How can I index very large text files with Lucene? I have created a minimal example below which hits an OutOfMemoryError when presented with a 2GB text file. I was hoping that providing the FileReader to the Field constructor would allow the input file contents to be streamed, but it seems that is not the case.

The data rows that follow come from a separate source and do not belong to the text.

To the reader: each result here is what a machine-learned model estimates the named functional would give, not a calculation or measurement. Some random noise has been added.

Estimated segregation energy (final minus initial energy as the dopant leaves the semiconductor interior for the best interface site) for interstitial Ti located at the Si(100)/amorphous TiO$_2$ boundary (remark: an idealized interface; a learned potential made the glass) (estimated r²SCAN): about -1.7 eV.
The estimated r²SCAN value of the energy of segregation (dopant at the optimal interface site minus dopant in the semiconductor) for the W interstitial at the plane of contact between Lu$_5$Si$_3$ (relaxed from COD 7222809) and Si(100) (remark: an idealized interface) is -2.8 eV.
[estimated r²SCAN] The segregation energy (final minus initial energy as the dopant leaves the semiconductor interior for the best interface site) for an interstitial Zn atom at the Mo$_3$Si/Ge(111) interface (remark: an idealized interface) is -2.12 eV.
The minimum segregation energy (interface minus semiconductor interior, at the most favourable site) that estimated r²SCAN assigns to In at a site normally held by Ge at the junction of Ni$_3$Sn$_4$ and Ge(110) (remark: an idealized interface) is about -0.7 eV.
When one C atom in place of a host Si atom at an interface site in the RuO$_2$/Si(110) stack (remark: an idealized interface) is treated with estimated r²SCAN, the bulk-to-interface segregation energy is -0.14 eV.
Here the segregation energy per atom (most stable interface position minus a position inside the semiconductor) for a substitutional N atom at the junction of Yb (fcc) and Si(100) (remark: an idealized interface) is given by estimated r²SCAN as -2.8 eV.
The entry for an interstitial Nb atom at the Y$_2$C/Si(100) interface (remark: an idealized interface) records the estimated r²SCAN dopant segregation energy as about -2.2 eV.
The estimated r²SCAN dopant segregation energy for a substitutional Te atom at an interface site in the V$_3$Si/SiGe(110) stack (remark: an idealized interface) is about -2.3 eV.
This section concerns an interface between K (bcc) and Si(100) containing the Zn_i defect (remark: an idealized interface), whose segregation energy per atom (most stable interface position minus a position inside the semiconductor) in estimated r²SCAN is about -1.68 eV.
Applied to As on the Si sublattice at the interface that SiGe(100) forms with RhSi (remark: an idealized interface), estimated r²SCAN gives the energy of segregation (dopant at the optimal interface site minus dopant in the semiconductor) as -1.0 eV.
As for Sb occupying one Ge site at the interface of Ge(110) with an overlayer of Zr$_5$Ge$_3$ (remark: an idealized interface), the segregation energy (dopant energy at the best interface site minus that inside the semiconductor) with estimated r²SCAN comes out at -1.68 eV.
The segregation energy that estimated r²SCAN assigns to Si occupying one Ge site at an interface site in the In/Ge(100) stack (remark: an idealized interface) is -0.3 eV.
Note that the estimated r²SCAN bulk-to-interface segregation energy for Mg on the Si sublattice at the interface of Si(100) with an overlayer of TaC (rock salt) (remark: an idealized interface) is about -3.12 eV.
Question: For an interstitial Sc atom at the interface between Au and Si(111) (remark: an idealized interface), what is the interface segregation energy (lowest-energy interface site minus semiconductor bulk site) in estimated r²SCAN? Answer: -3.5 eV.
Next is the NbGe$_2$/Si(100) interface with the Fe_i defect (remark: an idealized interface), where estimated r²SCAN puts the dopant segregation energy at -2.5 eV.
Machine-learning estimates, not calculations

{"compound": "film of Cu6Sn5(100) on CuSe2(010)", "method": "ML-r2SCAN+rVV10", "interface separation energy [J m-2]": 1.1}
{"compound": "film of LiGa(110) on Mo3Si(110)", "method": "ML-r2SCAN+rVV10", "interface separation energy [J m-2]": 3.2}
{"compound": "I4/mmm Pt2Si(101) on P63/mmc Ti2AlN(0001)", "method": "ML-r2SCAN+rVV10", "interface separation energy [J m-2]": 4.5}
{"compound": "Fm-3m TiC(100) on R-3m SrCN2(01-12)", "method": "ML-r2SCAN+rVV10", "remark": "this method failed a lab check: work of separation", "interface separation energy [J m-2]": 0.8}
{"compound": "Fm-3m Al(111) on P63/mcm Y5Si3(0001)", "method": "ML-r2SCAN+rVV10", "interface separation energy [J m-2]": 2}
{"compound": "film of HfSiS(001) on K2MgH4(001)", "method": "ML-r2SCAN+rVV10", "remark": "this method failed a lab check: work of separation", "interface separation energy [J m-2]": 0.3}
{"compound": "film of Pd(100) on Ru2B3(10-11)", "method": "ML-r2SCAN+rVV10", "interface separation energy [J m-2]": 4.5}
{"compound": "Os(0001) on YSi(010) (CrB structure)", "method": "ML-r2SCAN+rVV10", "remark": "this method has passed no lab check, and failed one on pairs that react", "work of interfacial separation per unit area [J m-2]": 3}
{"compound": "I4/mmm Y2BiO2(001) on Pm-3m LaPb3(110)", "method": "ML-r2SCAN+rVV10", "interface separation energy [J m-2]": 1.9}
{"compound": "film of PdCu3(110) on VTc(111)", "method": "ML-r2SCAN+rVV10", "interface separation energy [J m-2]": 4.4}
{"compound": "film of ZrSi(010) on PrCd(110)", "method": "ML-r2SCAN+rVV10", "interface separation energy [J m-2]": 2.1}
{"compound": "Pmmn Ag3Sn(100) on P63/mmc Re(0001)", "method": "ML-r2SCAN+rVV10", "interface separation energy [J m-2]": 2.9}
{"compound": "film of Cu(110) on KErS2(10-14)", "method": "ML-r2SCAN+rVV10", "remark": "this method failed a lab check: work of separation", "interface separation energy [J m-2]": 1.1}
{"compound": "film of Ta(110) on ScRh3(111)", "method": "ML-r2SCAN+rVV10", "interface separation energy [J m-2]": 5.1}
{"compound": "film of Na2Se(111) on MgO2H2(0001)", "method": "ML-r2SCAN+rVV10", "interface separation energy [J m-2]": 0.4}
{"compound": "film of Pt(110) on YCuS2(001)", "method": "ML-r2SCAN+rVV10", "remark": "this method failed a lab check: work of separation", "interface separation energy [J m-2]": 1.4}
{"compound": "P63/mmc Tc(0001) on P-31m Li2ZrF6(10-10)", "method": "ML-r2SCAN+rVV10", "remark": "this method failed a lab check: work of separation", "interface separation energy [J m-2]": 0.5}
{"compound": "Pnma BaH2(001) on Fd-3m Ge(100)", "method": "ML-r2SCAN+rVV10", "interface separation energy [J m-2]": 1.3}
{"compound": "film of AuSn4(110) on ThRh3(100)", "method": "ML-r2SCAN+rVV10", "interface separation energy [J m-2]": 3.9}
{"compound": "film of Sr(10-10) on MoSe2(0001)", "method": "ML-r2SCAN+rVV10", "remark": "this method failed a lab check: work of separation", "interface separation energy [J m-2]": 1}
{"compound": "Pm-3m TmIn3(111) on Fd-3m LaMg2(111)", "method": "ML-r2SCAN+rVV10", "interface separation energy [J m-2]": 2.1}
{"compound": "film of BeAl2O4(101) on ZnO(11-20)", "method": "ML-r2SCAN+rVV10", "interface separation energy [J m-2]": 1.6}
{"compound": "film of Ta2C(0001) on CdAs2(100)", "method": "ML-r2SCAN+rVV10", "remark": "this method failed a lab check: work of separation", "interface separation energy [J m-2]": 3}
{"compound": "Ga(010)/BN(110) (zinc blende structure)", "method": "ML-r2SCAN+rVV10", "remark": "this method failed its lab check", "work of interfacial separation per unit area [J m-2]": 0.8}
Surrogate-model predictions

According to ML-estimated HSE06, the As_O-Ta_Hf associate in baddeleyite-type HfO2 (remark: shallow levels aren't counted) has a (0/−1) CTL above the VBM of 4.8 eV.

These calculated values have been blurred a little, so none is exact

| Formula | Symmetry | Case | Theory | Remark | Result |
|---|---|---|---|---|---|
| AlN | - | pair made of Ge at the Al position and Ti at the Al position | approximate HSE06 hybrid DFT | - | (+1/−1) CTL above the VBM 4.77 eV |
| ferroelectric orthorhombic HfO2 | - | pair made of Sc at the Hf position and Ti at the Hf position | approximate HSE06 hybrid DFT | - | association energy for neutral pair from neutral constituents (isolated defects minus complex) -0.27 eV |
| GaN | - | pair made of Be at the Ga position and Mg at the Ga position | approximate HSE06 hybrid DFT | - | association energy for E_F at the CBM (isolated defects minus complex) -0.27 eV |
| CdTe | - | pair made of Ga at the Cd position and Ga at the Cd position | approximate HSE06 hybrid DFT | - | (+2/0) CTL below the CBM 0.24 eV |
| ordered Hf0.5Zr0.5O2 | No. 7 | pair made of Si at the Hf position and Sr at the Hf position, ordered alloy phase | approximate HSE06 hybrid DFT | the host may rearrange around Si_Hf–Sr_Hf(0) | association energy for Si_Hf× + Sr_Hf× ⇌ (Si_Hf–Sr_Hf)× (isolated defects minus complex) 1.89 eV |
| bixbyite Sc2O3 | No. 206 | diffusion of O-site Cl via O vacancies, 1+ charge state | approximate HSE06 hybrid DFT | At the lowest form or the saddle a carrier is only weakly bound, and spreads over much of the supercell | migration energy (E_m) for three-dimensional transport 2.94 eV |
| beta-Ga2O3 | No. 12 | pair made of Si at the Ga position and Si at the Ga position | approximate HSE06 hybrid DFT | - | association energy for neutral pair from neutral constituents (isolated defects minus complex) 0.07 eV |
| 3C-SiC | No. 216 | interstitial Mn diffusion, 2+ charge state, unpaired electrons: 5 | approximate HSE06 hybrid DFT | - | migration energy (E_m) for three-dimensional transport 2.43 eV |
| theta-Al2O3 | No. 12 | N at the O position | approximate HSE06 hybrid DFT | - | (0/−1) CTL above the VBM 2.57 eV |
| zircon-type HfSiO4 | - | pair made of N at the O position and Ti at the Hf position | approximate HSE06 hybrid DFT | - | association energy for N_O′ + Ti_Hf′′ ⇌ (N_O–Ti_Hf)′′′ (isolated defects minus complex) -1.25 eV |
| zinc blende Si0.5Ge0.5 | - | pair made of As at the Si position and a Ge vacancy, ordered alloy phase | approximate HSE06 hybrid DFT | As_Si–v_Ge(+1) can rearrange into a lower defect; As_Si–v_Ge(0) can rearrange into a lower defect; at or just beyond a band edge in HSE06 | (+1/0) CTL above the VBM -0.23 eV |
| 2H-MoS2 | - | pair made of W at the Mo position and an interstitial H atom | approximate HSE06 hybrid DFT | - | (0/−1) CTL above the VBM 0.79 eV |
| α-quartz SiO2 | No. 154 | interstitial Ge diffusion, neutral charge state | approximate r2SCAN meta-GGA | r2SCAN's barrier changed by +0.38 eV from the smaller supercell to the larger, so it may not be converged in the cell's size; The lowest form's or the saddle's largest moves, in the smaller cell and then in HSE06, add up to over 0.8 Å, so HSE06's value is less sure | E_mig along [0 0 1] 1.27 eV |
| α-SnO | No. 129 | pair made of F at the O position and Ga at the Sn position | approximate HSE06 hybrid DFT | - | (+2/0) CTL above the VBM 0.73 eV |
| InGaZnO4 | No. 10 | pair made of Hf at the In position and Sn at the Ga position, ordered alloy phase | approximate HSE06 hybrid DFT | Hf_In–Sn_Ga(+2) can rearrange into a lower defect | association energy for neutral pair from neutral constituents (isolated defects minus complex) -0.09 eV |
| GaAs | - | pair made of a Ga antisite on the As site and an interstitial Li atom | approximate HSE06 hybrid DFT | - | association energy for Ga_As′′ + Li_i• ⇌ (Ga_As–Li_i)′ (isolated defects minus complex) 0.61 eV |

Estimates for ideal, clean interfaces

compound  theory  separation work [J m⁻²]
BiAlO$_{3}$(11$\bar{2}$0) [R3c] grown on KErS$_{2}$(0001) [R$\bar{3}$m]  ML-predicted r2SCAN+rVV10  0.46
Machine-learning estimates, not calculations

crystal, system, method, binding energy for (W_Hf–Cu_i)^+3 formed from W_Hf^+2 + Cu_i^+1 (positive = bound) [eV]
monoclinic HfO2, W–Cu defect pair (W_Hf–Cu_i), ML-predicted HSE06, -0.03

Throughout this document, values are a machine-learned model's estimates of what the named functional would produce, not calculations or measurements. Some random noise has been added.

For a system consisting of interstitial C placed at the YRh5 (relaxed from COD 1523668)-on-Si(110) interface (remark: an idealized interface), the estimated r2SCAN segregation energy per dopant atom is about -2.7 eV.
Note on P on the Si sublattice at the Si3Ge(001) face beneath a layer of amorphous Y2Zr2O7 (remark: an idealized interface; a learned potential made the glass): interface segregation energy (lowest-energy interface site minus semiconductor bulk site) with estimated r2SCAN is -1.0 eV.
Next is a substitutional Bi atom at the interface of PdSi on SiGe(110) (remark: an idealized interface), where estimated r2SCAN puts the minimum segregation energy (interface minus semiconductor interior, at the most favourable site) at -1.17 eV.
Property: bulk-to-interface segregation energy; system: a single S atom replacing Si at the interface of SiGe(110) with an overlayer of Mo (bcc) (remark: an idealized interface); estimated r2SCAN value: -2.8 eV.
The value we adopt for the estimated r2SCAN interfacial dopant segregation energy of an extra vanadium atom between lattice sites at the interface between Sb and SiGe(110) (remark: an idealized interface) is -0.2 eV.
The estimated r2SCAN result for the segregation energy per dopant atom of Sn on a host lattice site at the junction of Y and SiGe(001) (remark: an idealized interface) is about -0.1 eV.
Estimated r2SCAN | one Zn atom in an interstitial position at the interface that Si(111) forms with Pt (remark: an idealized interface) | interface segregation energy (lowest-energy interface site minus semiconductor bulk site) | -3.5 eV
Within the estimated r2SCAN approximation, the interface segregation energy (lowest-energy interface site minus semiconductor bulk site) for an interstitial C atom at the interface between Hf2Au (relaxed from COD 1510176) and Si(110) (remark: an idealized interface) takes the value -2.64 eV.
The solute segregation energy (energy with the dopant at its preferred interface site less that with it in the semiconductor) for vanadium at an interstitial site at the interface between YGa2 and Si(001) (remark: an idealized interface), according to estimated r2SCAN, is -1.93 eV.
Modelling an interstitial Zr atom at the interface of Si(111) with an overlayer of Yb3Ge5 (remark: an idealized interface) with estimated r2SCAN, one finds that the segregation energy (best interface site versus semiconductor bulk, negative values favour pile-up) is about -0.6 eV.
Surrogate-model predictions

Crystal & Space group & Case & Functional & Result \\
\hline
wurtzite GaN & No. 186 & complex of a S-on-N substitution and a Be interstitial (S_N–Be_i) & ML-predicted HSE06 & binding energy of the complex (positive if bound) for n-type limit, EF = Ec -0.38 eV \\
zinc-blende InP & No. 216 & complex of an Ag-on-In substitution and a B-on-In substitution (Ag_In–B_In) & ML-estimated HSE06 & binding energy of the complex (positive if bound) for neutral defects 0.17 eV \\
zinc-blende GaAs & - & complex of a C-on-As substitution and a Ti-on-Ga substitution (C_As–Ti_Ga) & surrogate HSE06 & binding energy of the complex (positive if bound) for neutral defects 1.05 eV \\
zinc-blende GaSb & - & complex of a Lu-on-Ga substitution and a Sr-on-Ga substitution (Lu_Ga–Sr_Ga) & ML-predicted HSE06 & binding energy of the complex (positive if bound) for neutral defects 0.01 eV \\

public static void main(String[] args) {
try {
String indexDir = "c:/temp/ix";
SimpleFSDirectory simpleFsDir = new SimpleFSDirectory(Paths.get(indexDir), SimpleFSLockFactory.INSTANCE);
StandardAnalyzer analyzer = new StandardAnalyzer();
IndexWriterConfig config = new IndexWriterConfig(analyzer);
config.setCommitOnClose(true);
config.setOpenMode(IndexWriterConfig.OpenMode.CREATE_OR_APPEND);
IndexWriter writer = new IndexWriter(simpleFsDir, config);
FieldType storedNotIndexed = new FieldType();
storedNotIndexed.setStored(true);
storedNotIndexed.setIndexOptions(IndexOptions.NONE);
FieldType indexedNotStored = new FieldType();
indexedNotStored.setStored(false);
indexedNotStored.setIndexOptions(IndexOptions.DOCS_AND_FREQS_AND_POSITIONS);
Field idField = new Field("Id", "1", storedNotIndexed);
Field contentField = new Field("Content", new FileReader("c:/temp/twoGbTextFile.txt"), indexedNotStored);
Document document = new Document();
document.add(idField);
document.add(contentField);
writer.addDocument(document);
writer.commit();
}
catch(Exception ex){
System.out.println(ex.toString());
}
}
Exception in thread "main" java.lang.OutOfMemoryError: Java heap space at org.apache.lucene.index.FreqProxTermsWriterPerField$FreqProxPostingsArray.(FreqProxTermsWriterPerField.java:209) at org.apache.lucene.index.FreqProxTermsWriterPerField$FreqProxPostingsArray.newInstance(FreqProxTermsWriterPerField.java:230) at org.apache.lucene.index.ParallelPostingsArray.grow(ParallelPostingsArray.java:46) at org.apache.lucene.index.TermsHashPerField$PostingsBytesStartArray.grow(TermsHashPerField.java:250) at org.apache.lucene.util.BytesRefHash.add(BytesRefHash.java:271) at org.apache.lucene.index.TermsHashPerField.add(TermsHashPerField.java:149) at org.apache.lucene.index.DefaultIndexingChain$PerField.invert(DefaultIndexingChain.java:796) at org.apache.lucene.index.DefaultIndexingChain.processField(DefaultIndexingChain.java:447) at org.apache.lucene.index.DefaultIndexingChain.processDocument(DefaultIndexingChain.java:403) at org.apache.lucene.index.DocumentsWriterPerThread.updateDocument(DocumentsWriterPerThread.java:232) at org.apache.lucene.index.DocumentsWriter.updateDocument(DocumentsWriter.java:478) at org.apache.lucene.index.IndexWriter.updateDocument(IndexWriter.java:1569) at org.apache.lucene.index.IndexWriter.addDocument(IndexWriter.java:1314)